We must all ask – – – just who is in debt to whom –and why? And do we have a rich uncle (we’ll call him Sam) who can put an end to this insanity? The answers to these questions are becoming clear:

We are in debt to the private banking cartel because we have been deceived into giving them the power to create the nation’s money, thus forcing us to borrow our own money at interest.

If we reinstate the constitutionally established right of our government to create its own money, we do indeed have a rich Uncle Sam who can rescue us.
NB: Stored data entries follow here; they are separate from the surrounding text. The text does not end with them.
* Al2Pd7Sr3 (#166): PET-OMat-S (machine-learned potential) K0 79 GPa
* uranium(IV) oxysulfide (UOS) (#129), As_S center, 1/8 substitution: DFT (r2SCAN) (remark: doubtful) electronic DOS in a window of about ±0.4 eV centered on the Fermi energy 0.665 states/eV per atom, electron spin polarization in an energy window around EF 96.88 %
* YB2C2(1 0 1) surface (#140), 10.6-Å-thick slab: WC electronic DOS in a window of about ±0.2 eV centered on the Fermi energy 0.187 states/eV per atom
* Zn3CuHf4 (#123), neutral Cu_Hf center (14-fold site), 32 atoms per supercell, pure elements as reference: DFT (r2SCAN) defect formation energy 0.64 eV
* Ca3SiO (#74), Pt_Ca center (11-fold site), 1/18 substitution: hybrid DFT (HSE06) calculated width of the largest electronic gap close to EF 0.570 eV, calculated ε(lowest unoccupied) − ε(highest occupied) 0.000 eV; vs experimental value: undoped Ca3SiO (Imma): band gap = 0.87 eV (powder, diffuse reflectance)
* SnSb2Te4 (R-3m), Ru substituting for Sb, 1 in 8: r2SCAN+rVV10 substitution energy E_sub 0.66 eV
* ordered Mg0.625Zn0.375 (#12): DFT (r2SCAN) (remark: doubtful) electronic DOS in a window of about ±0.4 eV centered on the Fermi energy 0.289 states/eV per atom
* PdCu2Se4 (Imma), neutral Se vacancy (next to 3 Cu and 1 Pd), 28-atom cell, from the pure elements: MS-B86bl (remark: doubtful: it includes the strain energy of another functional's geometry) defect formation energy 0.53 eV
* Zr2Si (I4/mmm), (100) surface, 3.9 Å film: DFT (PBEsol) surface energy 2.00 J/m2
* Ga3Al4P7 (Imm2), In substituting for Al (site 1 of 2), 1 in 8: DFT (PBEsol) substitution energy E_sub 0.82 eV
* Cd2MgSSe2 (#156): HISS+SOC calculated smallest valence-to-conduction band gap at the same k-point 2.193 eV, hole conductivity effective mass (directional harmonic mean) 0.485 m_0
* hexagonal mercury monoxide, Au_Hg center, 1/12 substitution: rVV10 cell spin magnetic moment 1 μ_B, largest single-site spin moment (m_max) 0.284 μ_B
* Pb2CaTe3(0 1 0) surface (#71), 12.8-Å-thick slab: DFT-LDA calculated smallest valence-to-conduction band gap at the same k-point 1.233 eV
* Pd2AsTe (#14): DFT (PBEsol) atomic volume 19.0 A^3/atom
* MoSr3O6 (#148), K_Sr center, 1/12 substitution: hybrid DFT (HSE06) calculated width of the largest electronic gap close to EF 2.372 eV, calculated ε(lowest unoccupied) − ε(highest occupied) 2.372 eV, cell spin magnetic moment 1 μ_B, largest single-site spin moment (m_max) 0.554 μ_B
* La3NiInSbS6 (P1), close pair: r2SCAN+rVV10 (remark: not the ground state) calculated ε(lowest unoccupied) − ε(highest occupied) 0.182 eV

Article I Section 8 of the U.S. Constitution states: “The Congress shall have power to coin money and regulate the value thereof.” It is accepted by constitutional scholars “to coin money” meant the creation of all of the nation’s money. However, through manipulation and deception, the U.S. Congress was convinced the constitution meant the government could create only metallic coins. All other money should be created by the private banking industry through the Federal Reserve. This meant 97 percent of the nation’s money would be created out of nowhere by the private banks and lent to the government at interest.
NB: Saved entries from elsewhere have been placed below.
crystal, space group, case, method, result, expt.
CoAgBi6, R-3, -, HISS+SOC, N(E) within ~0.2 eV of EF 0.492 states/eV per atom, -
A15 Zr3Au, Pm-3n, +3% biaxial strain in the (111) plane, HSE, N(E) within ~0.2 eV of EF 0.606 states/eV per atom, -
CaCu5-type YCo5, -, -1% uniaxial strain along [11-20], GGA-PBEsol, "N(E) within ~0.2 eV of EF 1.562 states/eV per atom; spin polarization ratio near the Fermi energy -76.64 %; largest atomic spin magnetic moment 1.462 Bohr magnetons; E(ε) − E(0) 0.577 meV atom⁻¹; uniaxial stress (+ tensile, − compressive) -1.539 GPa", "unstrained YCo5 (P6/mmm): ordered moment = 1.48 μB (for Co, 290 K, neutron powder diffraction)"
MoTiSSe3, Pm, on the lattice of HfTiSSe3, r²SCAN+rVV10, N(E) within ~0.2 eV of EF 0.420 states/eV per atom; spin polarization ratio near the Fermi energy 94.61 %; largest atomic spin magnetic moment 1.764 Bohr magnetons, -
Nb5Ru, P4/mmm, "+2% biaxial strain in the (001) plane, other dimensions held", r²SCAN, "N(E) within ~0.2 eV of EF 0.785 states/eV per atom; E(ε) − E(0) 18.26 meV atom⁻¹; average in-plane normal stress (+ tensile, − compressive) 8.616 GPa", -
Cu4ZnGa3, R-3m, -, HSE, N(E) within ~0.2 eV of EF 0.231 states/eV per atom, -
HfTa2N, Cmc21, -, OFR2, N(E) within ~0.2 eV of EF 0.564 states/eV per atom, -
WZnAl2, I4/mmm, -, SCAN, N(E) within ~0.2 eV of EF 0.054 states/eV per atom, -
PdCoNi2B4, Pm, -, WC, N(E) within ~0.2 eV of EF 0.519 states/eV per atom, -
Sc4BiSe3, Pmmm, -, r²SCAN, N(E) within ~0.2 eV of EF 0.561 states/eV per atom, -
Pt3PdCo4, P4mm, spins ferromagnetic, PBEsol+SOC, N(E) within ~0.2 eV of EF 1.029 states/eV per atom; largest atomic spin magnetic moment 1.839 Bohr magnetons; magnitude of the largest atomic orbital magnetic moment 0.078 Bohr magnetons, -
Hf2CoCu3Al2, P3m1, -0.8% uniaxial strain along [11-20], HSE, "N(E) within ~0.2 eV of EF 0.402 states/eV per atom; E(ε) − E(0) 0.499 meV atom⁻¹; uniaxial stress (+ tensile, − compressive) -1.478 GPa", -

In her book The Public Bank Solution, author/lawyer Ellen Brown has a section called “The Trillion Dollar Coin.” Discussing an idea that was first proposed in the 1980’s in the Coinage Subcommittee of the U.S. House of Representatives, Brown explains the concept was that the government could pay off its debt virtually overnight by minting a few trillion dollar coins and using them to buy back government bonds etc. The proposal has been scoffed at, but as Brown states:

“The idea is not, however, as ludicrous as it sounds.” “Somehow we have come to accept that it is less silly for the central bank to create money out of thin air and lend it at near zero interest to private commercial banks, to be re-lent to the public and the government at market interest rate, than for the government to simply create the money itself, debt- and interest-free. We have forgotten our historical roots. We have lost not only the power to create our own money but even the memory that we once had it.”

Brown goes on to explain how since money is simply “created” to purchase government debt, it is also “un-created” when debts are paid off. As such there are legitimate arguments against trillion dollar coins being inflationary. The coins would never enter the market. They would simply negate debt that was created through deception and fraud in the first place.

Government debt is a con game being played by the Wall Street banking cartel. We can put an end to it. “Too big to fail” banks can and must be converted to public utilities. It will not be an easy battle – parasites do not willingly give up their host – but “we the people” must begin retaking control of our nation.